The 'Uchen letters in printed or uncial writing is known as ཚུགསམ་ tshûm. Dzongkha alphabet are also written in different ways namely མགྱོགས་ཚུགསམ་ jôtshum, Bhutanese formal longhand and མགྱོགས་ཡིག་ jôyi, Bhutanese cursive longhand.
Dzongkha is a tone language with two distinctive tones, a high register and a low register tone.
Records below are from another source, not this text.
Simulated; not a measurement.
{"formula": "Y3BiO7", "space_group": "Cmcm", "property": "band gap under pressure", "method": {"name": "r²SCAN, from cells of slightly less and more volume with the shape and atoms relaxed, at 0 K", "program": "dft", "known_error": "In our tests of r²SCAN on nine mostly stiff crystals without moments, the gap's dE/d ln V was on average 1.0 eV from the measured one and its dE/dP 7 meV per GPa, though a soft crystal's error per GPa can be many times that."}, "notes": ["The slopes leave out spin–orbit coupling, which can change them.", "The remaining notes are on the crystal's structure and ground state.", "The gap in r²SCAN is typically 20 to 30% too narrow, by our tests."], "caution": "The crystal's structure or ground state is in some doubt; see the notes after the results.", "values": {"gap_slope_with_pressure_meV_per_GPa": 24.6, "gap_slope_with_log_volume_eV": -3.87, "least_direct_gap_slope_with_log_volume_eV": -4.06, "hydrostatic_bulk_modulus_GPa": 157}, "structure": {"cell": {"a": 7.518, "b": 10.638, "c": 7.605}, "sites": [["Y", "4a", 0, 0, 0], ["Y", "8g", 0.2339, 0.2644, 0.25], ["Bi", "4b", 0, 0.5, 0], ["O", "4c", 0, 0.1372, 0.25], ["O", "4c", 0, 0.4169, 0.25], ["O", "4c", 0, 0.8689, 0.25], ["O", "16h", 0.2073, 0.3736, 0.53]], "relaxed_in": "r²SCAN", "starting_structure": "a calculated one from the Alexandria database"}, "ground_state": {"method": "r²SCAN", "program": "dft", "energy_above_hull_meV_per_atom": 11, "band_gap_eV": 1.92, "band_gap_with_spin_orbit_eV": 1.95, "magnetic_order": "none"}, "notes_on_the_results": {"notes": ["With 2% less and more volume (steps of 0.02 in ln V), and the shape and atoms relaxed, the pressure changes by +3.28 and −3.00 GPa, which is a bulk modulus of 157 GPa. Each 1% of volume changes a by 0.38%, b by 0.32% and c by 0.30%.", "The r²SCAN gap changes by +78 meV when squeezed and by −76 meV when stretched, so dE/d ln V is −3.87 eV and dE/dP is 24.6 meV per GPa.", "The least direct gap changes by +82 meV when squeezed and by −80 meV when stretched, so its dE/d ln V is −4.06 eV and its dE/dP is 25.9 meV per GPa.", "The remaining notes are on the crystal's structure and ground state.", "The crystal lies 11 meV per atom above another structure of this formula, one built by analogy with a form of Tb₃SbO₇, in space group P-1."]}, "run_times": {"this_property": ["r²SCAN relaxation in a fixed cell, 6 runs (22 atoms, 128 k-points): from 11 s (2 steps) to 22 s (4 steps) on 16 vCPUs (AMD EPYC), summing to 99 s.", "r²SCAN single point with band energies, 3 runs (22 atoms, 36 k-points, bands at 36 k-points): 8 to 9 s each on 16 vCPUs (AMD EPYC), summing to 26 s.", "Together these used 33 vCPU-minutes."]}}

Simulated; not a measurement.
{"formula": "Sr3Fe2RhO9", "space_group": "P-3m1", "property": "band gap", "method": {"name": "HSE06, without phonons or spin–orbit coupling", "program": "dft", "known_error": "In our tests on 44 magnetic insulators of 3d metals, HSE06 missed the measured gap, mostly an edge of absorption, by 0.7 eV on average, and was usually too wide."}, "notes": ["Whether the gap is direct is judged in the zone of the magnetic cell, which is twice as large as the crystal's primitive cell and folds its bands.", "An atomic sphere holds only a third to three quarters of a 4d or 5d ion's spin.", "The remaining notes are on the crystal's structure and ground state.", "r²SCAN+U can choose the wrong magnetic order, or give one to a crystal that really has none."], "caution": "Some of these results are doubtful; see the notes after them.", "structure": {"cell": {"a": 5.558, "c": 6.814}, "sites": [["Sr", "1a", 0, 0, 0], ["Sr", "2d", "1/3", "2/3", 0.3305], ["Fe", "2d", "1/3", "2/3", 0.8491], ["Rh", "1b", 0, 0, 0.5], ["O", "3e", 0.5, 0, 0], ["O", "6i", 0.1639, 0.8361, 0.6618]], "relaxed_in": "r²SCAN+U (U = 2.5 eV on Fe)", "starting_structure": "a calculated one from the Alexandria database"}, "values": {"band_gap_eV": 0.76, "gap_type": "direct", "least_direct_gap_eV": 0.76, "sizes_of_the_largest_moments_within_atomic_spheres_μB": {"Fe": 3.85, "Rh": 1.41, "O": 0.24}}, "ground_state": {"method": "r²SCAN+U", "program": "dft", "energy_above_hull_meV_per_atom": 13, "band_gap_eV": 0.2, "magnetic_order": "antiferromagnetic"}, "notes_on_the_results": {"notes": ["HSE06 can hold up moments and open a false gap in a compound of a 4d or 5d metal that is really a metal, as many ruthenates and molybdates are.", "The remaining notes are on the crystal's structure and ground state.", "Against the structure on which the magnetic orders were first compared, the lowest one's relaxation shifts atoms by up to 0.07 Å.", "The ground state leaves out spin–orbit coupling, which is strong on Rh, and can change or remove the moments, and with them the order and any gap."]}, "run_times": {"this_property": ["HSE06 single point with band energies, 2 runs (30 atoms, 36 k-points, bands at 5 k-points, spin-polarised): 78 s to 2.2 min each on 16 vCPUs (AMD EPYC).", "HSE06 single point with band energies (30 atoms, 36 k-points, bands at 5 k-points, spin-polarised): 71 s on 32 vCPUs (AMD EPYC).", "PBEsol+U single point, 4 runs (30 atoms, 9 k-points, spin-polarised): 9 to 15 s each on 4 vCPUs (AMD EPYC), summing to 44 s.", "PBEsol+U search for the lowest filling of the orbitals (30 atoms, 9 k-points, spin-polarised, light settings): 43 s on 4 vCPUs (AMD EPYC).", "Together these used 1.7 vCPU-hours."]}}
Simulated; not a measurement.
{"formula": "Cs2PbCdBr6", "space_group": "Fm-3m", "property": "electric field gradients and quadrupole couplings", "method": {"name": "r²SCAN+rVV10", "program": "dft", "known_error": "In our tests on 74 crystals, 83 quadrupole couplings of various elements lay typically 10% from the measured ones, and within 25% four times in five, though small ones can be far off."}, "notes": ["The gradients are for atoms at rest. Vzz is the tensor's principal value of largest size. A coupling is the size of eQVzz/h, for the isotope's tabulated quadrupole moment Q (Stone, IAEA, INDC(NDS)-0833, 2021).", "Spin–orbit coupling is left out, which can move the gradients at and beside Pb. In our tests it moved some heavy elements' by next to nothing, and Bi's in Bi₂Se₃ by over half.", "The remaining notes are on the crystal's structure and ground state.", "Without spin–orbit coupling, the gap in r²SCAN+rVV10 of a halide of Tl or Pb is typically about 10% too narrow.", "With spin–orbit coupling a gap in r²SCAN+rVV10 is usually too narrow, so it needn't be nearer the real one than the gap without."], "values": {"sites": {"Cs": {"Vzz_1e21_V_per_m2": 0.0}, "Pb": {"Vzz_1e21_V_per_m2": 0.0}, "Cd": {"Vzz_1e21_V_per_m2": 0.0}, "Br": {"Vzz_1e21_V_per_m2": 22.9, "asymmetry": 0.0, "Vzz_axis": "along ⟨100⟩ (along its bonds to Cd and Pb)", "isotope": "79Br", "quadrupole_coupling_size_MHz": 171, "highest_NQR_line_MHz": 85.4}}}, "structure": {"cell": {"a": 11.364}, "sites": [["Cs", "8c", 0.25, 0.25, 0.25], ["Pb", "4a", 0, 0, 0], ["Cd", "4b", 0.5, 0.5, 0.5], ["Br", "24e", 0.2589, 0, 0]], "relaxed_in": "r²SCAN+rVV10", "starting_structure": "a calculated one from the Alexandria database"}, "ground_state": {"method": "r²SCAN+rVV10", "program": "dft", "energy_above_hull_meV_per_atom": 22, "magnetic_order": "none"}, "notes_on_the_results": {"notes": ["Among the atoms of Br, Vzz lies along 3 different directions.", "By Löwdin's projections, Br's p orbital along the axis of Vzz holds 1.72 electrons, and the two across it 1.89 each on average. These counts move charge from anions to cations, so they compare only between sites with like neighbours, and to about 0.03 electron. In our tests an imbalance of under 0.2 electron followed the gradient poorly."]}, "run_times": {"this_property": ["r²SCAN+rVV10 single point with electric field gradients (10 atoms, 5×5×5 k-mesh): 13 s on 4 vCPUs (Intel Xeon).", "r²SCAN+rVV10 single point (10 atoms, 5×5×5 k-mesh): 18 s on 4 vCPUs (Intel Xeon).", "Together these used 2.1 vCPU-minutes."]}}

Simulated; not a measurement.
{"formula": "CaB2C2", "space_group": "I4/mcm", "property": "electric field gradients and quadrupole couplings", "method": {"name": "r²SCAN", "program": "dft", "known_error": "In our tests on 74 crystals, 83 quadrupole couplings of various elements lay typically 10% from the measured ones, and within 25% four times in five, though small ones can be far off."}, "notes": ["The gradients are for atoms at rest. Vzz is the tensor's principal value of largest size. A coupling is the size of eQVzz/h, for the isotope's tabulated quadrupole moment Q (Stone, IAEA, INDC(NDS)-0833, 2021)."], "structure": {"cell": {"a": 5.345, "c": 7.391}, "sites": [["Ca", "4a", 0, 0, 0.25], ["B", "8h", 0.1386, 0.6386, 0], ["C", "8h", 0.3404, 0.8404, 0]], "relaxed_in": "r²SCAN", "starting_structure": "a calculated one from the Materials Project"}, "values": {"sites": {"Ca": {"Vzz_1e21_V_per_m2": -0.37, "asymmetry": 0.0, "isotope": "43Ca", "quadrupole_coupling_size_MHz": 0.369, "highest_NQR_line_MHz": 0.079}, "B": {"Vzz_1e21_V_per_m2": 2.66, "asymmetry": 0.13, "Vzz_axis": "along c", "isotope": "11B", "quadrupole_coupling_size_MHz": 2.61, "highest_NQR_line_MHz": 1.31}, "C": {"Vzz_1e21_V_per_m2": 2.49, "asymmetry": 0.05}}}, "ground_state": {"method": "r²SCAN", "program": "dft", "energy_above_hull_meV_per_atom": 0, "magnetic_order": "none"}, "notes_on_the_results": {"notes": ["By Löwdin's projections, B's p orbital along the axis of Vzz holds 0.63 electrons, and the two across it 0.82 each on average. These counts move charge from anions to cations, so they compare only between sites with like neighbours, and to about 0.03 electron. So small an imbalance says little about the gradient.", "The remaining notes are on the crystal's structure and ground state.", "At its size, the gap in r²SCAN is typically 20 to 40% too narrow, by our tests, and can be under half the real one."]}, "run_times": {"this_property": ["r²SCAN single point with electric field gradients (10 atoms, 7×7×7 k-mesh): 2 s on 4 vCPUs (AMD EPYC).", "r²SCAN single point (10 atoms, 7×7×7 k-mesh): 3 s on 4 vCPUs (AMD EPYC).", "Together these used 20 vCPU-seconds."]}}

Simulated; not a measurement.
{"formula": "V3Ge", "space_group": "Pm-3n", "property": "a calculation that gave no result", "of": "relaxed structure and ground state", "method": {"name": "r²SCAN0", "program": "dft", "in_general": "The crystal is relaxed with density functional theory in a plane-wave PAW code, using r²SCAN0, a hybrid of r²SCAN with a quarter of exact exchange, with spin. DFT starts from a learned potential's guess (PET-MAD or PET-OMat) where that lies near the starting structure, and from the starting structure too where the guess goes far. A few collinear magnetic orders are tried wherever a moment survives, and the relaxation keeps the starting symmetry unless such an order lowers it. All this is at 0 K, for perfectly ordered crystals, without zero-point energy, spin–orbit coupling, a Hubbard U or long-range dispersion forces. Here r²SCAN relaxes each crystal first and searches its magnetic orders. r²SCAN0 then relaxes it again on a coarser k-mesh, and its energy is corrected to the usual mesh by the change that r²SCAN shows between the two. In HSE06, where we tested it, that leaves an error of about 2 meV per atom in an insulator, and up to 20 in a metal. Where both functionals give a crystal no moments and a gap of over 0.15 eV, and r²SCAN shows that the coarser mesh displaces its structure, that is corrected in the same way."}, "notes": ["Its times may leave out other runs that it had begun."], "structure": {"relaxed_in": null, "starting_structure": "a measured one from the Crystallography Open Database", "before_relaxation": {"space_group": "Pm-3n", "cell": {"a": 4.775}, "sites": [["V", "6c", 0.25, 0, 0.5], ["Ge", "2a", 0, 0, 0]]}}, "notes_on_the_results": {"notes": ["The electrons did not reach self-consistency."]}, "run_times": {"this_calculation": ["r²SCAN single point, 11 runs (8 atoms): from 6 s (500 k-points, light settings) to 53 s (500 k-points, spin-polarised, light settings) on 4 vCPUs, summing to 3.7 min.", "r²SCAN single point, 3 runs (16 atoms, spin-polarised, light settings): from 5 s to 16 s (both of those: 250 k-points) on 16 vCPUs, summing to 28 s.", "r²SCAN relaxation (8 atoms, 500 k-points, spin-polarised, 4 steps): 4 s on 16 vCPUs (AMD EPYC).", "r²SCAN single point (16 atoms, 432 k-points, spin-polarised): 31 s on 16 vCPUs (AMD EPYC).", "r²SCAN0 single point, 4 runs: from 36 s (8 atoms, 108 k-points) to 27 min (16 atoms, 54 k-points, spin-polarised) on 16 vCPUs, summing to 43 min.", "r²SCAN0 relaxation, with its SCF unconverged, 2 runs (16 atoms, 54 k-points, spin-polarised): 2.0 to 2.2 min each on 16 vCPUs (AMD EPYC).", "Together these used 13 vCPU-hours."]}}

                                       Dzongkha Syllable Onsets Marked For Tone
High Low
nasals
velar nasal 'nga རྔ་ nga ང་
palatal nasal 'nya རྙ་ nya ཉ་
dental nasal 'na རྣ་ na ན་
bilabial nasal 'ma རྨ་ ma མ་
Glides
palatal glide 'ya དབྱའ་ ya ཡ་
voiced lateral 'la རླ་ la ལ་
labiovelar glide 'wa དབའ་ wa ཝ་


                                                                  vowels
front closed unrounded 'i ཨི་ i འི་
front closed rounded 'ü ཨུས་ ü འུས་
back closed rounded 'u ཨུ་ u འུ་
front half-open unrounded 'e ཨེ་ e འེ་
front half-open rounded 'ö ཨོས་ ö འོས་
back half-open unrounded 'o ཨོ་ o འོ་
front open 'ä ཨས་ ä འས་
back open 'a ཨ་ a འ་


There are Dzongkha syllable onsets not marked for tone, example:

high register low register
unvoiced aspirated voiced devoiced
velar plosive ka ཀ་ kha ཁ་ ga རྒ་ g'a ག་
palatal affricate ca ཅ་ cha ཆ་ ja རྗ་ j'a ཇ་
dental plosive ta ཏ་ tha ཐ་ da རྡ་ d'a ད་
retroflex plosive tra ཀྲ་ thra ཁྲ་ dra སྒྲ་ dr'a གྲ་
bilabial plosive pa པ་ pha ཕ་ ba རྦ་ b'a བ་
alveolar affricate tsa ཙ་ tsha ཚ་ dza ཛ་
bilabial palatal affricate pca པྱ་ pcha ཕྱ་ bja སྦྱ་ bj'a བྱ་
palatal sibilant sha ཤ་ zha གཞ་ zh'a ཞ་
alveolar sibilant sa ས་ za གཟ་ z'a ཟ་
apical continuant hra ཧྲ་ ra ར་
lateral continuant lha ལྷ་
voiceless aspirate ha ཧ་

Given above is brief introduction to Dzongkha, the national language of the Kingdom of Bhutan, predominantly Buddhist country which lies in the eastern Himalayas. We have also mentioned about the Dzongkha Scripts and tried to explain some of the basic phonology of Dzongkha.